I would like to understand where exactly the job is consuming more time?
Most certainly, using a massively parallel big data framework, just to work single-threadedly on a locked primitive (even if AtomicLong
is fast at its job) is quite slow. Moreover, to achieve that, you have a few time consuming steps, such as collect
ing data (which may not even work since you may have more than may fit inside the drivers memory).
All in all, as you have very well guessed, this is not the right approach.
One very important point is that, on top of that, your use of an atomic counter is not valid in the spark programming model :
val count = new java.util.concurrent.atomic.AtomicInteger(0)
val modsetChange = afterOffsetRDD.map({
row => (ss.value(count.incrementAndGet),row.getInt(1))
}).toDF()
That is because, in the spark programming model, rdd manipulations occur on "worker" nodes, while the main program is executed by the "driver" node. Here, the count
variable is therefore held inside the driver, and the row => ...
code is executed by the workers, which are probably not even on the same computer. Spark makes this seamless by shipping a copy of count
to each worker, meaning that each worker will have its own count
. Which works here because, by coalescing the partitions to one, you have only one worker, but had this not been the case, you would have had unpredictable result.
So case in point : never modify driver-side objects inside RDD operations. Unless these are broadcast variables, which you can check in the documentation.
Also is there any way to achieve the above transformation in distributed manner in spark by maintaining the same order?
Yes there is. But : do you realize that the code you have shown does not actually maintain any order ? (At least, that there is no guarantee that it does so) ? That is because your select
clauses have no order by
. Therefore, the execution engine is free to reorder the datas in any way it wants (e.g. not the line order). Nothing ressembling your goal is achievable through a SQL API as long as there is not ORDER BY
involved.
Without this, Spark does not guarantee that RDD elements are ordered. You may be under certain circumstances that do provide the sorted behaviour, it's just not provided "by default".
If your original input is text files, though, you can always do:
sc.textFile(yourDataFile)
and be assured that lines are in order.
The way I would do it, provided you have a resolved the above issue.
Using pure RDD API :
Let's say we have table A and B as ordered RDDs :
scala> val rddA = sc.parallelize(Seq((101, "xxx"), (102, "aa"), (103, "bb")))
scala> val rddB = sc.parallelize(Seq((101, 22), (102, 23), (213, 34)))
Then what I want to do is using zipWithIndex
to add a row number to each line of both files. Then, I will ask Spark to join the two RDDs by grouping together such line numbers.
val rddAWithPosition = rddA.zipWithIndex.map(_.swap)
val rddBWithPosition = rddB.zipWithIndex.map(_.swap)
val joinRDD = rddAWithPosition.join(rddBWithPosition)

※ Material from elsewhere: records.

CaAl12 [I4/mmm]
functional: r²SCAN
states at the Fermi level per eV per atom of its element (Ca 3d): 0.34
states at the Fermi level per eV per atom of its element (Al 3p): 0.25

Ti6Nb2Al [C2/m]
functional: r²SCAN
states at the Fermi level per eV per atom of its element (Ti 3d): 1.02
states at the Fermi level per eV per atom of its element (Nb 4d): 0.84
states at the Fermi level per eV per atom of its element (Al 3p): 0.24

Y2PdPt [Pmc21]
functional: r²SCAN
states at the Fermi level per eV per atom of its element (Y 4d): 0.80
states at the Fermi level per eV per atom of its element (Pd 4d): 0.097
states at the Fermi level per eV per atom of its element (Pt 5d): 0.12

YHfRhIr [F-43m]
functional: r²SCAN
states at the Fermi level per eV per atom of its element (Y 4d): 0.34
states at the Fermi level per eV per atom of its element (Hf 5d): 0.62
states at the Fermi level per eV per atom of its element (Rh 4d): 0.62
states at the Fermi level per eV per atom of its element (Ir 5d): 0.40

ScFeIn5 [P4/mmm]
functional: r²SCAN
states at the Fermi level per eV per atom of its element (Sc 3d): 0.50
states at the Fermi level per eV per atom of its element (Fe 3d): 0.68
states at the Fermi level per eV per atom of its element (In 5s): 0.036
states at the Fermi level per eV per atom of its element (In 5p): 0.16

HfZr2Fe9 [R-3m]
functional: r²SCAN
states at the Fermi level per eV per atom of its element (Hf 5d): 0.35
states at the Fermi level per eV per atom of its element (Zr 4d): 0.34
states at the Fermi level per eV per atom of its element (Fe 3d): 0.31

Sr4Rh3O10 [I4/mmm]
functional: r²SCAN
states at the Fermi level per eV per atom of its element (Sr 4d): 0.079
states at the Fermi level per eV per atom of its element (Rh 4d): 1.69
states at the Fermi level per eV per atom of its element (O 2p): 0.38

Mo4GaAlC2 [P-6m2]
functional: r²SCAN
states at the Fermi level per eV per atom of its element (Mo 4d): 0.85
states at the Fermi level per eV per atom of its element (Ga 4s): 0.15
states at the Fermi level per eV per atom of its element (Ga 4p): 0.17
states at the Fermi level per eV per atom of its element (Al 3p): 0.16
states at the Fermi level per eV per atom of its element (C 2p): 0.13

BaRh6Ge3Si [P-6m2]
functional: r²SCAN
states at the Fermi level per eV per atom of its element (Ba 5d): 0.25
states at the Fermi level per eV per atom of its element (Rh 4d): 0.51
states at the Fermi level per eV per atom of its element (Ge 4s): 0.042
states at the Fermi level per eV per atom of its element (Ge 4p): 0.15
states at the Fermi level per eV per atom of its element (Si 3p): 0.11

Y8PtSe4S3 [R-3m]
functional: r²SCAN
states at the Fermi level per eV per atom of its element (Y 4d): 0.55
states at the Fermi level per eV per atom of its element (Pt 5d): 0.045
states at the Fermi level per eV per atom of its element (Se 4p): 0.067
states at the Fermi level per eV per atom of its element (S 3p): 0.038

CaY2Mg9 [R-3m]
functional: r²SCAN
states at the Fermi level per eV per atom of its element (Ca 3d): 0.78
states at the Fermi level per eV per atom of its element (Y 4d): 1.91

La4YTe5 [I4/m]
functional: r2SCAN+rVV10
states at the Fermi level per eV per atom of its element (La 5d): 1.01
states at the Fermi level per eV per atom of its element (La 4f): 0.24
states at the Fermi level per eV per atom of its element (Y 4d): 0.93
states at the Fermi level per eV per atom of its element (Te 5s): 0.006
states at the Fermi level per eV per atom of its element (Te 5p): 0.077

Sr6Bi2AsS [P21/c]
functional: r2SCAN+rVV10
states at the Fermi level per eV per atom of its element (Sr 4d): 0.33
states at the Fermi level per eV per atom of its element (Bi 6s): 0.014
states at the Fermi level per eV per atom of its element (Bi 6p): 0.095
states at the Fermi level per eV per atom of its element (As 4s): 0.007
states at the Fermi level per eV per atom of its element (As 4p): 0.037
states at the Fermi level per eV per atom of its element (S 3p): 0.017

Ba2Au3Ga6 [P-62m]
functional: r²SCAN
states at the Fermi level per eV per atom of its element (Ba 5d): 0.51
states at the Fermi level per eV per atom of its element (Au 5d): 0.097
states at the Fermi level per eV per atom of its element (Ga 4s): 0.052
states at the Fermi level per eV per atom of its element (Ga 4p): 0.53

ErNi2B2C [I4/mmm]
functional: r²SCAN
states at the Fermi level per eV per atom of its element (Er 5d): 0.55
states at the Fermi level per eV per atom of its element (Ni 3d): 0.82
states at the Fermi level per eV per atom of its element (B 2p): 0.27
states at the Fermi level per eV per atom of its element (C 2p): 0.11

Pt6BBi2 [C2/m]
functional: r²SCAN
states at the Fermi level per eV per atom of its element (Pt 5d): 0.36
states at the Fermi level per eV per atom of its element (B 2p): 0.20
states at the Fermi level per eV per atom of its element (Bi 6s): 0.065
states at the Fermi level per eV per atom of its element (Bi 6p): 0.39

MgMn2Te4 [Fd-3m]
functional: r2SCAN+rVV10
states at the Fermi level per eV per atom of its element (Mn 3d): 0.24
states at the Fermi level per eV per atom of its element (Te 5s): 0.014
states at the Fermi level per eV per atom of its element (Te 5p): 0.54

Fe3Co [P4/mmm]
functional: r²SCAN
states at the Fermi level per eV per atom of its element (Fe 3d): 0.26
states at the Fermi level per eV per atom of its element (Co 3d): 0.18

Fe3Pd4Cu [P4/mmm]
functional: r²SCAN
states at the Fermi level per eV per atom of its element (Fe 3d): 0.86
states at the Fermi level per eV per atom of its element (Pd 4d): 0.21
states at the Fermi level per eV per atom of its element (Cu 3d): 0.19

Ba2ScBi2 [Ibam]
functional: r2SCAN+rVV10
states at the Fermi level per eV per atom of its element (Ba 5d): 0.23
states at the Fermi level per eV per atom of its element (Sc 3d): 0.68
states at the Fermi level per eV per atom of its element (Bi 6s): 0.003
states at the Fermi level per eV per atom of its element (Bi 6p): 0.018

CaLa8S12 [Cc]
functional: r²SCAN
states at the Fermi level per eV per atom of its element (Ca 3d): 0.22
states at the Fermi level per eV per atom of its element (La 5d): 1.15
states at the Fermi level per eV per atom of its element (La 4f): 0.39
states at the Fermi level per eV per atom of its element (S 3p): 0.077

V2RuRh [Amm2]
functional: r²SCAN
states at the Fermi level per eV per atom of its element (V 3d): 0.74
states at the Fermi level per eV per atom of its element (Ru 4d): 0.38
states at the Fermi level per eV per atom of its element (Rh 4d): 0.24

Li6Eu2P5 [I4/mmm]
functional: r²SCAN
states at the Fermi level per eV per atom of its element (Eu 5d): 0.12
states at the Fermi level per eV per atom of its element (Eu 4f): 0.98
states at the Fermi level per eV per atom of its element (P 3p): 0.25

Mg2Pt3Cu [Cmmm]
functional: r²SCAN
states at the Fermi level per eV per atom of its element (Pt 5d): 0.24
states at the Fermi level per eV per atom of its element (Cu 3d): 0.13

// What JoinRDD looks like :
scala> joinRDD.take(1)
res2: Array[(Long, ((Int, String), (Int, Int)))] = Array((0,((101,xxx),(101,22))))
You see how each RDD element is now a 3-tuple with 1) the line number, 2) the tableA element, 3) the table B element. You can now re-arrange as you see fit.
Also, can we achieve the above using Hive?.
Yes, if you can, once more, define an order, and use the row_number() function. Then again, create a new table with the row number for tableA and tableB, then join on the row number.